Hitchin's connection and differential operators with values in the determinant bundle (Q5920568)

Let \(M\) be a smooth variety over an algebraically closed field of characteristic zero and let \(S\to M\) be a smooth flat morphism. Let \(\pi:X\to S\) be a smooth family of curves and \(E\) a vector bundle over \(X\). In this paper the authors prove that, under the assumption that Kodaira-Spencer maps of the families are isomorphisms, one can canonically produce locally free sheaves on X providing an identification theorem for the sheaf of differential operators of order \(\leq 1\) with values in the determinant bundle of \(E\) over \(S\). The authors give a new construction of the Hitchin's connection on the push forward of the theta bundle on \(S\) as an example of their identification theorem.

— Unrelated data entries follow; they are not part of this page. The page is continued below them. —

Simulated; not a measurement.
{"formula": "CoRuS4", "space_group": "P2_1/c", "property": "relaxed structure and formation energy", "method": {"name": "r²SCAN", "program": "dft", "known_error": "On magnetic metals in our tests, it missed measured formation enthalpies by 0.08 eV per atom and volumes by 2% on average. Its competing phases and elements may have used any of our builds. Put on one zero, their energies agreed within 0.13 meV per atom in nine of ten, but about one magnetic run in fifty ended in another state."}, "notes": ["A learned potential took the relaxation's first steps, and DFT finished it. No distortion of lower symmetry was looked for, except any that an order of spins or orbitals brings, so the crystal may be unstable against one.", "The hull is built from a list of measured and predicted phases of these elements, in the same method. Most of those were relaxed by a learned potential and then loosely by DFT, which in a few left the potential's cell as it was.", "In our tests the cohesive energies of 22 transition metals missed by 0.4 eV per atom on average, and a compound carries its elements' errors in proportion.", "The states at the Fermi level are averaged over about 0.1 eV.", "A label such as S1 counts that element's sites, in the structure's order.", "Without a U, r²SCAN can turn an insulating sulfide or selenide with moments into a metal, as r²SCAN did GaV₄S₈ in our tests, though most such metals had no gap in HSE06 either.", "r²SCAN can give a metal moments that are too large, or that the real one lacks, and can choose the wrong order."], "values": {"formation_energy_eV_per_atom": -0.552, "energy_above_hull_meV_per_atom": 30, "cohesive_energy_eV_per_atom": 4.36, "band_gap_eV": 0.0, "states_at_fermi_level_per_eV_per_atom": 0.07, "unenhanced_sommerfeld_coefficient_mJ_per_K2_per_mol_of_atoms": 0.17, "density_g_per_cm3": 5.34, "volume_Å3_per_atom": 14.94, "magnetic_order": "ferromagnetic", "kind_of_order_is_decided_in_this_method": true, "net_moment_μB_per_formula_unit": 1.0, "dimensions_of_bonding": 3, "is_polar": false, "nearest_neighbours_Å": {"S–S": 2.19, "Co–S": 2.24, "Ru–S": 2.34}, "neighbours": {"Co": "6 S (2 at 2.24, 2 at 2.33 and 2 at 2.40 Å) [CoS₆ octahedron, angles 82 to 98°]", "Ru": "6 S (4 at 2.34 and 2 at 2.36 Å) [RuS₆ octahedron, angles 82 to 98°]", "S1": "1 S at 2.19 Å, 2 Co at 2.24 and 2.40 Å and 1 Ru at 2.36 Å", "S2": "1 S at 2.19 Å, 1 Co at 2.33 Å and 2 Ru at 2.34 Å"}, "shortest_distances_of_other_pairs_Å": {"Co–Ru": 3.56}, "lowest_mixture_of_other_formulas": [{"formula": "CoS2", "space_group": "Pa-3", "share_of_atoms": 0.5, "formation_energy_eV_per_atom": -0.46, "structure_is_from": "the Materials Project"}, {"formula": "RuS2", "space_group": "Pa-3", "share_of_atoms": 0.5, "formation_energy_eV_per_atom": -0.703, "structure_is_from": "the Materials Project"}], "energy_above_that_mixture_meV_per_atom": 30}, "structure": {"cell": {"a": 6.531, "b": 4.563, "c": 6.607, "beta": 114.43}, "sites": [["Co", "2a", 0, 0, 0], ["Ru", "2d", 0.5, 0, 0.5], ["S", "4e", 0.189, 0.1888, 0.8154], ["S", "4e", 0.3046, 0.6959, 0.1954]], "relaxed_in": "r²SCAN", "before_relaxation": {"source": "a calculated one from the Alexandria database", "space_group": "P2_1/c", "cell": {"a": 6.56, "b": 4.562, "c": 6.622, "beta": 114.7}, "sites": [["Co", "2a", 0, 0, 0], ["Ru", "2d", 0.5, 0, 0.5], ["S", "4e", 0.1855, 0.1939, 0.8122], ["S", "4e", 0.3028, 0.6995, 0.1917]]}}, "notes_on_the_results": {"notes": ["Through its 6 S, Co shares edges with 2 Ru, and corners with 4 Co (Co–S–Co 120°) and 4 Ru. Through its 6 S, Ru shares edges with 2 Co, and corners with 4 Co and 4 Ru (Ru–S–Ru 118°).", "The formation energy is relative to ferromagnetic fcc Co (lower in r²SCAN than its usual form), hcp Ru and orthorhombic S₈.", "Another structure of this formula, one from the Materials Project in space group P2_1/c too but with its atoms arranged differently, lies 15 meV per atom below the crystal. That structure has a formation energy of −0.567 eV per atom and 14.6 Å³ per atom, and is listed with 12 atoms in its primitive cell. On its own mesh of k-points, that structure's gap is zero in r²SCAN (a full calculation may find another magnetic order, and a gap that differs by about 1 eV).", "It has no gap, as the valence and conduction bands overlap, by at least 0.36 eV."]}, "run_times": {"relaxation_and_ground_state": ["The learned potential PET-OMat, first guess at the structure, which DFT may not use (12 atoms): 9 s on 4 vCPUs (Intel Xeon).", "r²SCAN single point, 2 runs (12 atoms): 13 s (200 k-points, light settings) and 15 s (48 k-points, spin-polarised) on 4 vCPUs (AMD EPYC).", "r²SCAN single point, 27 runs (spin-polarised): from 5 s (12 atoms, 150 k-points, light settings) to 2.5 min (48 atoms, 144 k-points) on 16 vCPUs (AMD EPYC), summing to 11 min.", "r²SCAN relaxation, 4 runs (spin-polarised): from 26 s (12 atoms, 240 k-points, 6 steps) to 1.7 min (24 atoms, 288 k-points, 5 steps) on 16 vCPUs (AMD EPYC), summing to 3.9 min.", "r²SCAN single point with band energies, 4 runs (12 atoms, 576 k-points, spin-polarised): from 17 s (bands at 32 k-points) to 30 s (bands at 343 k-points) on 16 vCPUs (AMD EPYC), summing to 96 s.", "Together these used 4.3 vCPU-hours."]}}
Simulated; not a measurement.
{"formula": "Ta3W", "space_group": "P4/mmm", "property": "phonon spectrum", "method": {"name": "harmonic phonons by finite displacements in r²SCAN", "program": "The DFT code for the forces and phonopy 4.13 for the interpolation, with our own scripts for the force constants and sums", "known_error": "In our tests on crystals that r²SCAN makes metals without moments, the entropy at 298 K was typically 2% from the measured one and at worst 13% too low (13 crystals), the highest optical frequency at Γ, without any longitudinal shift, typically 4% and at worst 14% (14), and the zone's boundary wasn't tested."}, "notes": ["The force constants are from frozen waves at 7 distinct wavevectors, on a superlattice that is at least 11 Å across.", "The electrons are smeared by 0.15 eV, which weakens any anomaly that comes from the Fermi surface.", "The sums over the modes are given whether or not the crystal survives to each temperature, and leave out anharmonicity, thermal expansion and the electrons' part.", "The k-points can move a metal's low modes far: in our tests a denser mesh raised one by half in one metal, and made a large imaginary one real in another.", "An instability that the Fermi surface causes between the calculated wavevectors could be missed, as could a weak one to a uniform strain.", "The Debye temperature is that of a Debye spectrum with the same mean frequency, and can lie far from the usual one, which rests on the sound waves.", "The dispersion's lines are in the reciprocal axes of the conventional cell, and run from Γ up to the wave that doubles the primitive cell. A point with * is interpolated, which is least sure for the lowest branches, and can make a real mode imaginary.", "The values leave out spin–orbit coupling."], "caution": "The crystal's structure or ground state is in some doubt; see the notes after the results.", "values": {"has_imaginary_modes": false, "highest_frequency_cm-1": 187, "optical_frequencies_at_gamma_cm-1": [119, 119, 154, 158, 167, 167, 180, 187, 187], "frequencies_at_zone_boundary_cm-1": {"X": [75, 78, 82, 82, 119, 123, 125, 142, 161, 161, 169, 178], "M": [99, 110, 110, 114, 114, 114, 114, 125, 160, 160, 164, 172], "R": [106, 114, 116, 117, 121, 121, 130, 136, 167, 167, 180, 181], "A": [106, 118, 118, 123, 146, 156, 156, 162, 165, 174, 174, 181], "Z": [109, 109, 114, 114, 144, 148, 148, 154, 157, 157, 160, 166]}, "dispersion_cm-1": {"(ζ, 0, 0)": {"ζ = 0": [0, 0, 0, 119, 119, 154, 158, 167, 167, 180, 187, 187], "ζ = 1/8*": [9, 20, 35, 116, 118, 150, 157, 164, 166, 178, 182, 186], "ζ = 1/4*": [27, 39, 69, 107, 116, 135, 155, 158, 164, 170, 175, 183], "ζ = 3/8*": [52, 58, 93, 98, 111, 117, 142, 153, 160, 162, 171, 180], "ζ = 1/2": [75, 78, 82, 82, 119, 123, 125, 142, 161, 161, 169, 178]}, "(ζ, ζ, 0)": {"ζ = 0": [0, 0, 0, 119, 119, 154, 158, 167, 167, 180, 187, 187], "ζ = 1/8*": [13, 18, 55, 114, 116, 150, 153, 163, 164, 176, 180, 183], "ζ = 1/4*": [39, 43, 104, 108, 108, 136, 139, 158, 159, 165, 171, 173], "ζ = 3/8*": [74, 75, 107, 108, 119, 122, 144, 146, 147, 161, 161, 170], "ζ = 1/2": [99, 110, 110, 114, 114, 114, 114, 125, 160, 160, 164, 172]}, "(0, 0, ζ)": {"ζ = 0": [0, 0, 0, 119, 119, 154, 158, 167, 167, 180, 187, 187], "ζ = 1/8*": [11, 11, 55, 120, 120, 150, 154, 165, 165, 170, 185, 185], "ζ = 1/4*": [38, 38, 107, 124, 124, 141, 146, 158, 158, 163, 180, 180], "ζ = 3/8*": [74, 74, 133, 133, 139, 143, 143, 145, 150, 165, 169, 169], "ζ = 1/2": [109, 109, 114, 114, 144, 148, 148, 154, 157, 157, 160, 166]}}, "density_of_states": {"bin_width_cm-1": 10, "percent_of_modes": [0, 0, 1, 1, 1, 2, 2, 3, 4, 5, 7, 10, 11, 7, 9, 11, 14, 11, 2]}, "mean_frequency_cm-1": 132, "mean_frequency_by_element_cm-1": {"Ta": 132, "W": 132}, "debye_temperature_of_the_mean_frequency_K": 253, "widest_gap_cm-1": 0, "zero_point_energy_meV_per_atom": 24.5, "vibrational_free_energy_meV_per_atom": {"50 K": 24, "100 K": 19, "200 K": -3, "298 K": -37, "600 K": -186, "1000 K": -442}, "vibrational_entropy_J_per_K_mol_atoms": {"50 K": 4.1, "100 K": 13.8, "200 K": 28.5, "298 K": 37.9, "600 K": 55.0, "1000 K": 67.7}, "isochoric_heat_capacity_J_per_K_mol_atoms": {"50 K": 9.1, "100 K": 18.5, "200 K": 23.0, "298 K": 24.1, "600 K": 24.7, "1000 K": 24.9}, "isochoric_specific_heat_at_298_K_J_per_g_K": 0.132, "mean_on_site_force_constant_N_per_m": {"Ta": 200, "W": 200}, "rms_displacement_along_one_axis_at_298_K_Å": {"Ta": 0.068, "W": 0.066}, "rms_displacement_along_one_axis_at_0_K_Å": {"Ta": 0.029, "W": 0.028}, "rms_displacement_by_axis_at_298_K_Å": {"Ta": {"c": 0.068, "perpendicular to c": 0.068}, "W": {"c": 0.065, "perpendicular to c": 0.067}}}, "structure": {"cell": {"a": 4.615, "c": 3.265}, "sites": [["Ta", "1a", 0, 0, 0], ["Ta", "2e", 0, 0.5, 0.5], ["W", "1c", 0.5, 0.5, 0]], "relaxed_in": "r²SCAN", "starting_structure": "a calculated one from the Alexandria database"}, "ground_state": {"method": "r²SCAN", "program": "dft", "energy_above_hull_meV_per_atom": 28, "magnetic_order": "none"}, "notes_on_the_results": {"notes": ["The zone's boundary is listed only where a wave doubles the cell. The softest mode there has 50% of its kinetic energy on Ta and 50% on W, and moves the atoms mostly perpendicular to c.", "The spectrum has no gap wider than 6 cm⁻¹.", "The remaining notes are on the crystal's structure and ground state.", "The crystal lies 28 meV per atom above another structure of this formula, one from Alexandria in space group Immm."]}, "run_times": {"this_property": ["r²SCAN single point (4 atoms, 2,000 k-points): 15 s on 4 vCPUs (Intel Xeon).", "r²SCAN single point, 20 runs: from 10 s (4 atoms, 2,000 k-points) to 2.2 min (16 atoms, 500 k-points) on 16 vCPUs, summing to 16 min.", "phonopy, phonon spectrum and thermal properties from given force constants (4 atoms): 1 s on 4 vCPUs (Intel Xeon).", "phonopy, phonon density of states from given force constants (4 atoms): 1 s on 4 vCPUs (Intel Xeon).", "phonopy, phonon dispersion from given force constants (4 atoms): 1 s on 4 vCPUs (Intel Xeon).", "Together these used 4.4 vCPU-hours."]}}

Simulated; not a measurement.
{"formula": "YCo2Zn3", "space_group": "Imma", "property": "relaxed structure and formation energy", "method": {"name": "r²SCAN", "program": "dft", "known_error": "On magnetic metals in our tests, it missed measured formation enthalpies by 0.08 eV per atom and volumes by 2% on average. Its competing phases and elements may have used any of our builds. Put on one zero, their energies agreed within 0.13 meV per atom in nine of ten, but about one magnetic run in fifty ended in another state."}, "notes": ["A learned potential took the relaxation's first steps, and DFT finished it. No distortion of lower symmetry was looked for, except any that an order of spins or orbitals brings, so the crystal may be unstable against one.", "The hull is built from a list of measured and predicted phases of these elements, in the same method. Most of those were relaxed by a learned potential and then loosely by DFT, which in a few left the potential's cell as it was.", "In our tests the cohesive energies of 22 transition metals missed by 0.4 eV per atom on average, and a compound carries its elements' errors in proportion.", "The states at the Fermi level are averaged over about 0.1 eV.", "A label such as Zn1 counts that element's sites, in the structure's order.", "The formation energy is relative to hcp Y (ferromagnetic in r²SCAN, unlike the real metal; the moments lower that metal by about 40 meV per Y atom), ferromagnetic fcc Co (lower in r²SCAN than its usual form) and hcp Zn.", "Our list of phases has no other structure of this formula, so none was compared.", "r²SCAN puts the magnetic metals Cr, Fe and Co too low in energy beside many of their compounds, so one that has been made can seem unstable, most of all where that element is among its competing phases. In our tests, the formation energies of CoSb, Co₂P, Zr₂Co, HfCo₂, FeGe, FeSi and Cr₃Si lay about 0.1 to 0.2 eV per atom above measured ones, but those of Pt's alloys with Cr or Fe (CrPt₃, FePt, FePt₃ and Fe₃Pt) lay about as far below.", "r²SCAN can give a metal moments that are too large, or that the real one lacks, and can choose the wrong order."], "caution": "Some of these results are doubtful; see the notes after them.", "structure": {"cell": {"a": 8.181, "b": 8.873, "c": 5.086}, "sites": [["Y", "4e", 0, 0.25, 0.7294], ["Co", "8h", 0, 0.0748, 0.2029], ["Zn", "4c", 0.25, 0.25, 0.25], ["Zn", "8f", 0.2651, 0, 0]], "relaxed_in": "r²SCAN", "before_relaxation": {"source": "a calculated one from the Alexandria database", "space_group": "P6/mmm", "cell": {"a": 5.144, "c": 4.051}, "sites": [["Y", "1a", 0, 0, 0], ["Co", "2c", "1/3", "2/3", 0], ["Zn", "3g", 0.5, 0, 0.5]]}}, "values": {"formation_energy_eV_per_atom": -0.188, "energy_above_hull_meV_per_atom": 83, "cohesive_energy_eV_per_atom": 3.19, "band_gap_eV": 0.0, "states_at_fermi_level_per_eV_per_atom": 0.44, "unenhanced_sommerfeld_coefficient_mJ_per_K2_per_mol_of_atoms": 1.03, "density_g_per_cm3": 7.25, "volume_Å3_per_atom": 15.38, "magnetic_order": "ferromagnetic", "kind_of_order_is_decided_in_this_method": false, "net_moment_μB_per_formula_unit": 2.47, "dimensions_of_bonding": 3, "is_polar": false, "nearest_neighbours_Å": {"Co–Co": 2.45, "Co–Zn": 2.49, "Zn–Zn": 2.56, "Y–Co": 2.87}, "neighbours": {"Y": "6 Co (2 at 2.87, 2 at 2.90 and 2 at 3.10 Å) and 12 Zn at 3.16 to 3.39 Å", "Co": "2 Co at 2.45 and 3.11 Å, 6 Zn (2 at 2.49, 2 at 2.53 and 2 at 2.58 Å) and 3 Y (1 at 2.87, 1 at 2.90 and 1 at 3.10 Å)", "Zn1": "4 Zn at 2.56 Å, 4 Co at 2.58 Å and 4 Y (2 at 3.18 and 2 at 3.35 Å) [icosahedron]", "Zn2": "4 Co (2 at 2.49 and 2 at 2.53 Å), 4 Zn at 2.56 Å and 4 Y (2 at 3.16 and 2 at 3.39 Å)"}, "lowest_mixture_of_other_formulas": [{"formula": "YZn3", "space_group": "Pnma", "share_of_atoms": 0.667, "formation_energy_eV_per_atom": -0.407, "structure_is_from": "the Materials Project"}, {"formula": "Co", "share_of_atoms": 0.333}], "energy_above_that_mixture_meV_per_atom": 83}, "notes_on_the_results": {"notes": ["The crystal's relaxation began in space group P6/mmm with 6 atoms in the primitive cell, and didn't keep that symmetry.", "The magnetic order is undecided, since an order that lay near or below parallel spins in rougher runs has no final run on this structure."]}, "run_times": {"relaxation_and_ground_state": ["The learned potential PET-OMat, first guess at the structure, which DFT may not use (6 atoms): 10 s on 4 vCPUs (Intel Xeon).", "r²SCAN single point, 5 runs (6 atoms): from 7 s (640 k-points, light settings) to 20 s (1,200 k-points, spin-polarised) on 4 vCPUs (AMD EPYC), summing to 58 s.", "r²SCAN single point, 14 runs (spin-polarised): from 11 s (12 atoms, 320 k-points, light settings) to 1.8 min (24 atoms, 432 k-points) on 16 vCPUs, summing to 9.6 min.", "r²SCAN relaxation, 9 runs (spin-polarised): from 12 s (6 atoms, 1,200 k-points, 4 steps) to 2.6 min (24 atoms, 432 k-points, 4 steps) on 16 vCPUs (AMD EPYC), summing to 7.2 min.", "r²SCAN single point, 3 runs (spin-polarised, light settings): from 16 s (12 atoms, 320 k-points) to 41 s (6 atoms, 640 k-points) on 4 vCPUs (AMD EPYC), summing to 75 s.", "r²SCAN single point with band energies (12 atoms, 500 k-points, bands at 374 k-points, spin-polarised): 65 s on 16 vCPUs (AMD EPYC).", "Together these used 4.9 vCPU-hours."]}}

They fix \(C \to M\) a family of smooth curves of genus \(g\geq 2\) and \(f:S \to M\) the associated family of moduli spaces of stable bundles of rank \(r\geq 2\) with a fixed determinant. Hence, let \(X\) be the product \(C \times_{M} S\), and \(E\) the universal bundle on it. The assumption for the Kodaira-Spencer maps is satisfied for this particular input and the identification theorem applies and provide us with the required connection. The authors also generalise the construction to the logarithmic version of the Hitchin's connection. They prove an analogous identification theorem when \(M\) is provided with a normal crossing divisor on it.